In situations when a Y-pipe is introduced after the catalytic converters, the system runs close to the front drive shaft CV boot. Starting in 2012, JK models with the Pentastar engine, came with a Y-pipe design that positioned the exhaust very close to the CV boot. This problem becomes more serious when lifting a Jeep over 2.5-inches. The drop-in angle of the drive shaft due to the increase in lift height, or trail articulation, causes the exhaust mid-pipe to come in contact with the rubber boot of the drive shaft. If continuance contact is made, the heat and movement will eventually wear away the rubber boat, causing it to tear. When the boot is torn it can allow dirt, sand, or other elements to work into the driveshaft joints and eventually lead to failure. An exhaust spacer is designed to push the Y-pipe back just enough to increase the clearance needed for up to a 5-inches of travel.

General Exhaust Maintenance

Due to the very nature of the exhaust’s large range of temperatures and exposure to the elements, they are constructed from aluminum. Generally, aluminum does well when it comes to general overall corrosion, but the large variances in temperature cause an exhaust system to corrode faster. If you’re located in the Northeast or in a cold environment that is exposed to snow, ice, and road salt throughout the year, the corrosion process is much more aggressive. Although corrosion is inevitable in those climates, there are some preventive measures you can take to prolong the corrosion of the system. The first step is to avoid driving your Jeep in the snow or when salt has been applied to the roads. If you drive in these conditions, promptly cleaning the underside and exhaust of your Jeep when you get home is helpful to delay any corrosion. Routine inspection and replacement of corroded hardware with high-grade alternatives is also good practice to avoid larger problems down the road.

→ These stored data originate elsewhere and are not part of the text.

Ir 2.772 0.164 18.18
Ir 9.433 0.164 18.19
Ir 7.211 4.319 18.183
Ir 5.005 -1.324 18.666
Ir 2.785 2.828 18.665
Ir 9.447 2.831 18.666
Ir 7.206 -2.824 19.212
Ir 4.987 1.332 19.213
Ir 2.77 5.486 19.211
Ir 0.557 -0.157 19.697
Ir 7.218 -0.159 19.698
Ir 5 3.998 19.695
Ir 9.441 -1.635 20.202
Ir 7.222 2.521 20.207
Ir 5 6.674 20.202
Ir 2.772 1.041 20.735
Ir 9.434 1.041 20.737
Ir 7.213 5.195 20.739
Ir 4.997 -0.441 21.244
Ir 2.778 3.712 21.242
Ir 9.437 3.712 21.251
Ir 7.207 -1.934 21.768
Ir 4.987 2.221 21.769
Ir 2.767 6.372 21.77
Ir 0.547 0.734 22.262
Ir 7.206 0.735 22.262
Ir 4.986 4.888 22.262
Ir 2.779 -0.738 22.768
Ir 9.44 -0.74 22.767
Ir 7.219 3.415 22.77

A periodic cell (Ir144N), relaxed in r2SCAN with the first 24 atoms held:
145
Lattice="8.8796 -4.1531 0 2.2199 8.3061 0 0 0 25.2326" pbc="T T T"
Ir 6.044 -2.515 0.535
Ir 3.824 1.638 0.535
Ir 1.605 5.791 0.535
Ir 3.997 -0.877 0.887
Ir 1.778 3.276 0.887
Ir 8.437 3.276 0.887
Ir 1.645 0.376 1.403
Ir 8.305 0.376 1.403
Ir 6.084 4.529 1.403
Ir 8.294 -2.226 1.959
Ir 6.074 1.927 1.959
Ir 3.854 6.08 1.959
Ir 4.964 -2.226 23.273
Ir 2.744 1.927 23.273
Ir 9.404 1.927 23.273
Ir 4.974 0.376 23.83
Ir 2.755 4.529 23.83
Ir 9.414 4.529 23.83
Ir 7.328 -0.877 24.346
Ir 5.107 3.276 24.346
Ir 2.888 7.429 24.346
Ir 0.495 1.638 24.697
Ir 7.154 1.638 24.697
Ir 4.934 5.791 24.697
Ir 6.108 -0.74 2.465
Ir 3.888 3.412 2.466
Ir 10.548 3.411 2.464
Ir 3.876 0.731 2.972
Ir 1.657 4.88 2.969
Ir 8.317 4.886 2.973
Ir 1.656 2.214 3.465
Ir 8.314 2.215 3.46
Ir 6.096 6.37 3.467
Ir 1.666 -0.446 3.986
Ir 8.327 -0.444 3.985
Ir 6.106 3.71 3.988
Ir 8.323 -3.116 4.497
Ir 6.101 1.036 4.497
Ir 3.88 5.188 4.498
Ir 6.11 -1.637 5.03
Ir 3.89 2.513 5.035
Ir 10.549 2.509 5.02
Ir 3.887 -0.161 5.541
Ir 1.67 3.987 5.537
Ir 8.327 3.991 5.53
Ir 1.66 1.327 6.025
Ir 8.315 1.326 6.017
Ir 6.094 5.479 6.024
Ir 8.336 -1.336 6.558
Ir 6.116 2.822 6.567
Ir 3.891 6.97 6.564
Ir 10.54 4.303 7.044
Ir 6.098 0.159 7.055
Ir 3.884 4.308 7.055
Ir 6.095 -2.52 7.548
Ir 1.653 5.792 7.549
Ir 3.884 1.632 7.562
Ir 3.878 -1.052 8.095
Ir 1.677 3.115 8.101
Ir 8.333 3.109 8.085
Ir 1.67 0.431 8.599
Ir 8.312 0.437 8.557
Ir 6.106 4.594 8.599
Ir 8.328 -2.241 9.08
Ir 6.116 1.938 9.128
Ir 3.886 6.077 9.128
Ir 6.086 -0.753 9.617
Ir 3.903 3.404 9.632
Ir 10.562 3.435 9.597
Ir 3.888 0.736 10.126
Ir 1.721 4.864 10.116
Ir 8.324 4.88 10.121
Ir 1.702 2.199 10.668
Ir 8.27 2.276 10.68
Ir 6.115 6.382 10.657
Ir 8.277 -0.559 11.108
Ir 1.711 -0.377 11.217
Ir 6.123 3.777 11.219
Ir 8.248 -3.226 11.68
Ir 5.994 0.873 11.724
N 9.38 0.994 11.69
Ir 3.838 5.046 11.713
Ir 6.14 -1.65 12.078
Ir 3.958 2.513 12.08
Ir 10.678 2.604 12.117
Ir 9.517 -1.634 13.184
Ir 7.256 2.514 13.189
Ir 5.073 6.678 13.172
Ir 2.689 0.895 13.533
Ir 7.109 5.035 13.526
Ir 9.409 0.959 13.673
Ir 5.031 -0.375 14.037
Ir 2.826 3.771 14.037
Ir 9.456 3.788 14.052
Ir 7.254 -1.912 14.58
Ir 5.022 2.228 14.59
Ir 2.827 6.39 14.597
Ir 0.558 0.75 15.113
Ir 7.221 0.743 15.118
Ir 5.005 4.902 15.111
Ir 2.795 -0.727 15.613
Ir 9.448 -0.743 15.63
Ir 7.228 3.428 15.617
Ir 5.012 -2.211 16.106
Ir 2.79 1.936 16.113
Ir 9.45 1.953 16.14
Ir 5.005 0.451 16.634
Ir 2.785 4.602 16.636
Ir 9.436 4.606 16.637
Ir 7.226 -1.035 17.139
Ir 5.002 3.12 17.139
Ir 2.787 7.276 17.14
Ir 0.555 1.637 17.685
Ir 7.217 1.647 17.682
Ir 4.997 5.796 17.677
Ir 2.778 0.164 18.183
Ir 9.439 0.167 18.188
Ir 7.215 4.32 18.187
Ir 5.01 -1.323 18.664
Ir 2.789 2.828 18.667
Ir 9.45 2.837 18.683
Ir 7.211 -2.821 19.214
Ir 4.993 1.332 19.211
Ir 2.774 5.484 19.212
Ir 0.564 -0.16 19.701
Ir 7.223 -0.156 19.695
Ir 5.003 3.998 19.695
Ir 9.444 -1.635 20.204
Ir 7.224 2.521 20.204
Ir 5.005 6.672 20.202
Ir 2.776 1.04 20.737
Ir 9.437 1.041 20.737
Ir 7.216 5.194 20.738
Ir 5.001 -0.441 21.242
Ir 2.78 3.711 21.244
Ir 9.441 3.714 21.251
Ir 7.209 -1.932 21.77
Ir 4.989 2.22 21.769
Ir 2.769 6.372 21.771
Ir 0.549 0.735 22.265
Ir 7.208 0.735 22.262
Ir 4.987 4.887 22.263
Ir 2.78 -0.739 22.767
Ir 9.44 -0.739 22.769
Ir 7.219 3.415 22.769

A periodic cell (Ir144N), relaxed in r2SCAN with the first 24 atoms held:
145
Lattice="8.8796 -4.1531 0 2.2199 8.3061 0 0 0 25.2326" pbc="T T T"
Ir 6.044 -2.515 0.535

Addressing Issues Before They Become Problems

As discussed in this information guide, exhaust systems are an important part of your Jeep’s overall emissions and engine performance. The expelling of clean gases is an important process to the Jeep and environment. When modifying the height of the Jeep, it’s always important to take into account all of the mechanical parts, including the exhaust system. Properly addressing any potential issue and overall maintenance will help ensure years of reliable performance.